▶ [Task to complete]
In the data that follows, find the line with "When Ti2SiC MAX"; transcribe it, every later line up to the one with "We ran r2SCAN+rVV10", and that line as well, exactly and with no others.
────────────────
DFT results

When Ti2SiC MAX phase is calculated with r²SCAN, the energy of formation is -0.9 eV per atom.
When orthorhombic Sr2Si is calculated with r²SCAN, the energy of formation is -0.5 eV per atom. In the lab, it shows a formation enthalpy of -119.1 kJ/mol (powder, 298 K, Knudsen effusion mass spectrometry and weight loss).
We ran r²SCAN on Na2MnTiS4 (space group P2/m) and found that its energy of formation is -1.4 eV per atom.
We ran HSE on Hf3GeO8 (space group I-42m) and found that its energy of formation is -3.1 eV per atom.
We ran r²SCAN on MgCd2S3 (space group Cmc21) and found that its energy of formation is -1.1 eV per atom.
We ran r2SCAN+rVV10 on Ga2AlAsS3 (space group Cm) and found that its energy of formation is -0.8 eV per atom.
When Ni2V2O7 (space group P21/c) is calculated with r2SCAN+U, the energy of formation is -2.0 eV per atom.
When Sc4MgGa3 (space group R-3m) is calculated with r²SCAN, the energy of formation is -0.5 eV per atom.
We ran r²SCAN on SrAu3Ga4 (space group P4/mmm) and found that its energy of formation is -0.5 eV per atom.
We ran r²SCAN on BaMn2As2 (space group I4/mmm) and found that its energy of formation is -1.0 eV per atom.
We ran r2SCAN+U on fresnoite-type Ba2VSi2O8 and found that its energy of formation is -3.2 eV per atom.
When calcite-type FeBO3 (space group R-3c) is calculated with r2SCAN+U, the energy of formation is -2.2 eV per atom.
DFT results

ThNI (P4/nmm) / r2SCAN+rVV10 / iodine 5p occupation number per atom: 5.3 / VBM-referenced center of mass of the occupied I 5p partial DOS: -1.89 eV
Ni3Pt4B2 (C2/m) / DFT (r2SCAN) / nickel 3d occupation number per atom: 8.8 / barycentre of the filled part of the Ni 3d band referenced to the Fermi energy: -2.03 eV / platinum 5d occupation number per atom: 8.9 / barycentre of the filled part of the Pt 5d band referenced to the Fermi energy: -3.53 eV / boron 2p occupation number per atom: 2.6 / barycentre of the filled part of the B 2p band referenced to the Fermi energy: -5.39 eV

Simulation summary

r2SCAN+rVV10 run on CsLiAu2Te2 in Cccm finished: volume = 31.2 Å³/atom
r2SCAN+rVV10 run on CsLiBeTe2 in Cmme finished: formation energy = -0.99 eV/atom
r2SCAN run on half-Heusler LiCdP finished: volume = 18.8 Å³/atom
HSE06 run on SrCaCu4S4 in P-3m1 finished: calculated band gap = 2.31 eV
r2SCAN+rVV10 run on Tl2SeBr6 in I4/m finished: volume = 30.3 Å³/atom
r2SCAN run on CaNiRh in P4122 finished: formation energy = -0.34 eV/atom
r2SCAN run on Cu3Ga4AlO12 in Cm finished: largest atomic moment = 1.04 μB, magnetisation = 0.00 T, lead of parallel spins over the best other order = -12 meV per magnetic atom
r2SCAN+rVV10 run on Cr5O12Cl3 in R3 finished: density = 2.77 g/cm³, energy above competing phases = 160 meV/atom, cohesive energy = 4.40 eV/atom
r2SCAN+rVV10 run on Sc2InCl2F5 in Amm2 finished: magnetic moment = 0.00 μB/atom
r2SCAN run on KAsO3 in Pbcn finished: volume = 16.0 Å³/atom [measured: volume = 15.79 Å³/atom (100 K, diffraction)]
r2SCAN run on Ca2Ir2Si in C2/c finished: density = 8.11 g/cm³, energy above competing phases = -87 meV/atom, cohesive energy = 5.42 eV/atom, states at Fermi level = 0.23 per eV per atom
r2SCAN run on CeFe2GeC in Cmcm finished: calculated band gap = 0.00 eV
Computed values

crystal, space group, method, mean nearest-neighbour (NN) distance of calcium for a coordination number of 15 [Å]
Na3Ba2CaSb2Bi, Amm2, hybrid DFT (HSE06), 3.843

First-principles data

gas-phase reaction Ru(CO)4(py) → Ru(CO)3(py) + CO, py: pyridine; PBE0-D3(BJ); Ru-C distance to the leaving ligand in the reactant: 1.939 Å; total Wiberg-Mayer bond order to the leaving ligand: 0.82; relaxed force constant of the bond that breaks: 224 N/m; Bader charge on the leaving ligand in the reactant: -0.24 e; electronic dissociation energy to unrelaxed fragments: 184 kJ/mol
gas-phase reaction Ru(hfac)2(CO)2 → Ru(hfac)2(CO) + CO, hfac: hexafluoroacetylacetonato; PBE0-D3(BJ); Ru-C distance to the leaving ligand in the reactant: 1.873 Å; total Wiberg-Mayer bond order to the leaving ligand: 1.02; relaxed force constant of the bond that breaks: 298 N/m; Bader charge on the leaving ligand in the reactant: -0.06 e; electronic dissociation energy to unrelaxed fragments: 227 kJ/mol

Q: What does r2SCAN+rVV10 give for VIrRhCo [Pmmm, no. 47]?
A: The volume is 13 Å³ per atom.

Task: estimate the PBEsol result for HgBe2S2Te [P3m1].
Answer: volume 20 Å³ per atom

Q: What does PBEsol give for FeSeO [P2_1/c, no. 14]?
A: The volume is 12 Å³ per atom.

Task: estimate the MACE-MPA-0 (machine-learned potential) result for BeZnSe2 [Cc, no. 9].
Answer: volume 20 Å³ per atom

Task: estimate the LDA result for CsRbLi2Cd2Te4 [C222, no. 21].
Answer: volume 30 Å³ per atom

Q: What does r2SCAN+rVV10 give for PbCdTe2 [Amm2, no. 38]?
A: The volume is 32 Å³ per atom.

Task: estimate the PET-OMat-S (machine-learned potential) result for SnTe3 [P4/nmm].
Answer: volume 33 Å³ per atom

Task: estimate the HSE06 result for Ir2Ga5 [C2/c, no. 15] (-2% uniaxial strain along [010]).
Answer: volume 16 Å³ per atom

Q: What does PET-OMat-S (machine-learned potential) give for Cd2WMoN4 [P-6m2]?
A: The volume is 12 Å³ per atom.

Q: What does LDA give for SnSiO4 [Cmmm]?
A: The volume is 10 Å³ per atom.

Q: What does GFN1-xTB (tight binding) give for WSSe [P-3m1, no. 164]?
A: The volume is 18 Å³ per atom.

Task: estimate the r2SCAN result for Lu4SnSiS2 [I-4m2, no. 119].
Answer: volume 23 Å³ per atom

Task: estimate the PET-OMat-S (machine-learned potential) result for Ag3Ge [Pm-3m, no. 221].
Answer: volume 18 Å³ per atom

Q: What does PBEsol give for Mg2NiPdO6 [R3, no. 146]?
A: The volume is 10 Å³ per atom.

Q: What does r2SCAN give for Na2Cu2CrTe4 [C2/m]?
A: The volume is 25 Å³ per atom.

Q: What does r2SCAN give for NbMn8Co3 [P3m1, no. 156] (remark: doubtful)?
A: The volume is 13 Å³ per atom.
DFT results

Within RPBE//rev-vdW-DF2, the reaction of adsorbed cyclo[C(C(C)(CH3))CHCHC(CH2)CHCH] with adsorbed O to adsorbed cyclo[C(C(C)(CH3))CHCHC(CH)CHCH] and OH on Ru(10-11) (remark: not checked against measurements) is found to have a ΔE_r (each adsorbed species calculated separately) of 0.61 eV. Within r2SCAN, a Ga atom (bonded to 4 O; 3.04 Å from the defect) at interstitial H (charge -1; as a hydroxyl; nearest metals In at 2.6 Å, Zn at 2.7 Å, In at 2.7 Å, Ga at 3.0 Å and Ga at 3.1 Å) in amorphous InGaZnO4 of low density (4.75 g/cm³) (remark: not checked against measurements; a learned potential made the glass; metals trap two of the electrons, and in HSE06 such forms are almost never as stable as charge +1; without the cell's charged background, about 0.2 eV higher per unit of positive charge; with the core hole its sign may differ) is found to have an initial-state Ga 1s core-level binding energy shift relative to the Ga average in the defect-free film of -0.17 eV and a change in the atom's initial-state Ga 1s binding energy on introducing the defect of -0.17 eV. Within HSE06 + Boltzmann transport with a constant mean free path, Lu3Ru [#62] (structure optimized with r2SCAN, axes chosen so that b > a > c) (remark: the same calculation in r2SCAN missed its lab check) is found to have a single-band carrier concentration at 295 K from the absolute value of the mean R_H of 0.588 ×10²² cm⁻³ and a Hall mobility μ_H at 295 K per nanometer of mean free path of 2.64 cm²/(V s). F⁻-promoted hydrolytic cleavage of the Si–N bond of Si(NH2)2(OH)-NHSiH3 (a cluster representing silicon nitride) in water (with 3 extra explicit water molecules and 1 M etchant, via an associative route) was studied in PBE0-D3(BJ)/SMD//B3LYP-D4 (remark: this method missed its lab check), where its Gibbs free energy of the reactant complex relative to the separated reactants at 25 °C equals 10.0 kJ mol⁻¹, its G(TS1) − G(separated reactants) for Si–O formation at 25 °C equals 76.3 kJ mol⁻¹, its Gibbs free energy of the first intermediate (adduct) relative to the separated reactants at 25 °C equals 59.1 kJ mol⁻¹, its Gibbs free energy change from the isolated reactants to the second transition state (involving 2 H transfers) at 25 °C equals 56.4 kJ mol⁻¹, its ΔG of the second intermediate vs. separated reactants (adduct, 25 °C) equals 2.1 kJ mol⁻¹ and its Gibbs free energy of the third intermediate (adduct) relative to the separated reactants at 25 °C equals 50.7 kJ mol⁻¹.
Computed values

Formula & Space group & Functional & Mean atomic volume [Å^3/atom] & measured \\
\hline
VIrGa & P-62m & r²SCAN+rVV10 & 13.8 & - \\
AgCuIn2S4 & I-42m & PET-MAD-S 1.6 (machine-learned potential) & 22.8 & - \\
CrAgO$_{3}$F & No. 12 & r²SCAN+D3(BJ) & 13.9 & - \\
Ru$_{2}$SbAsS$_{2}$ & No. 4 & DFT (PBEsol) & 17.1 & - \\
B19 IrW & - & DFT (r2SCAN) & 15.0 & volume 14.78 Å³/atom (diffraction) \\
molybdenum gallium boride Mo$_{3}$GaB$_{3}$ & No. 44 & DFT (PBEsol) & 11.2 & - \\
Zn$_{4}$Hg$_{8}$Se$_{6}$Te$_{3}$S$_{3}$ & No. 8 & DFT (r2SCAN) & 27.6 & - \\
cadmium mercury sulfide Cd$_{3}$HgS$_{4}$ & No. 38 & Stillinger-Weber (force field) & 27.3 & - \\
wurtzite CdO & No. 186 & DFT (PBEsol) & 16.0 & CdO (Fm-3m): volume 12.95 Å³/atom (diffraction) \\
HfTa & Pm-3m & MS0 & 19.1 & - \\
La2Pd2Ge & P4/mbm & r²SCAN+D3(BJ)-ATM & 23.2 & - \\
CsRb2ScF6 & Fm-3m & DFT-LDA & 20.3 & - \\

First-principles data

GGA-PBE gives δ-TiH2 (Fm-3m) (at 2 GPa) a frequency of the lowest Γ-point optical mode (negative values denote imaginary frequencies) of 1130 1/cm.
GGA-PBEsol gives cubic In3BP4 (P-43m) a theoretical band gap of 0.5 eV.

First-principles data

formula, case, method, remark, result
C2H6 adsorbed on low-cristobalite SiO2(101) with a surface Si–CH3 density of 4.9 nm⁻², "not dissociated, surface concentration 0.61E14 cm-2", rev-vdW-DF2//r2SCAN+rVV10, not checked against measurements, ΔE_ads (negative means binding) -0.19 eV
non-crystalline InGaZnO4, "Ga atom (bonded to 4 O; 3.65 Å from the defect) at an O vacancy holding one H (charge +1; as H on metal; the missing O was bonded to 1 In, 1 Ga and 2 Zn; nearest metals Ga at 1.9 Å, In at 2.3 Å, Zn at 2.6 Å, Zn at 3.1 Å and In at 3.6 Å)", r2SCAN, "not checked against measurements; a learned potential made the glass; includes a lasting rearrangement of the glass; without the cell's charged background, about 0.2 eV higher per unit of positive charge; with the core hole its sign may differ", "ΔE_B(Ga 1s, initial state) with respect to the pristine-film Ga average 0.01 eV; initial-state Ga 1s core-level binding energy shift relative to the same atom in the defect-free structure 0.03 eV"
────────────────
▶ [Task result]
When Ti2SiC MAX phase is calculated with r²SCAN, the energy of formation is -0.9 eV per atom.
When orthorhombic Sr2Si is calculated with r²SCAN, the energy of formation is -0.5 eV per atom. In the lab, it shows a formation enthalpy of -119.1 kJ/mol (powder, 298 K, Knudsen effusion mass spectrometry and weight loss).
We ran r²SCAN on Na2MnTiS4 (space group P2/m) and found that its energy of formation is -1.4 eV per atom.
We ran HSE on Hf3GeO8 (space group I-42m) and found that its energy of formation is -3.1 eV per atom.
We ran r²SCAN on MgCd2S3 (space group Cmc21) and found that its energy of formation is -1.1 eV per atom.
We ran r2SCAN+rVV10 on Ga2AlAsS3 (space group Cm) and found that its energy of formation is -0.8 eV per atom.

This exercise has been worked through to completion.